Chipotle’s Lifestyle Bowls, for example, came about after the chain noticed that guests were creating their own diet-specific bowls, such as keto, paleo and Whole30, when ordering at the restaurant. The company wanted to make placing those orders easier for customers buying online, Chipotle senior director of external communication Erin Wolford told Restaurant Dive in an email.
In just a few days, the menu innovation generated 1.3 billion earned media impressions, CEO Brian Niccol told investors during the Q4 2018 earnings call.
To offer more customization, California Tortilla has started rolling out assembly-line style preparation alongside its traditional menu in a few new restaurants this quarter, where people can pick and choose their flavors.
"The idea is to have a good hybrid,” he said.
The downside to the build-your-own model is that customers may combine flavors that don’t really belong together, but the staff is knowledgeable on what flavors work together and let customers know that the end result might not taste good, but will leave it up to the customer to decide, Goldman said.
How brands are telling fresh stories
Healthier options are increasingly important to consumers and Chipotle has been a prime example of a national brand bringing nutrition to the spotlight, but being healthy wasn’t always a standard for quick service, Saleh said.
Fast food has long been thought of as unhealthy, but consumer demand, especially coming from millennials and aging baby boomers, has shifted toward healthier options, especially with the growth of healthy fast food chains, like drive-thru Salad and Go, and that has also meant using fresher ingredients.
Like California Tortilla, Chipotle doesn’t use freezers or microwaves and prepares its food daily, Wolford said.

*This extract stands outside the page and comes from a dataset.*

DFT results

r2SCAN predicts that an O atom (bonded to 2 In and 1 Ga at 1.97 to 2.16 Å) in amorphous phase of InGaZnO$_{4}$ (270 K/ps quench) (pristine structure from quench run 5) (remark: such values missed their lab check; a learned potential made the glass) has a quadrupole coupling C_Q of ¹⁷O of 3.28 MHz and a field-gradient asymmetry η of 0.64.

“We are transparent with our ingredients and our preparation process,” she said. “Chipotle has always been known for deep customization and real ingredients so our customers understand that for us it isn’t a trend, it’s our mission.”
Chipotle recently stepped up its marketing initiatives to highlight its use of fresh ingredients after several food safety stumbles.
The fast casual chain’s For Real marketing campaign, which launched in September, showcased Chipotle’s ingredients and cooking techniques and provided significant awareness about the brand, Niccol said during a recent earning call. The restaurant also increased its marketing budget by 4.2% during the quarter, which funded both this campaign and its free delivery bowl campaign in December, Niccol said during the call.
“Chipotle has always been known for deep customization and real ingredients so our customers understand that for us it isn’t a trend, it’s our mission.”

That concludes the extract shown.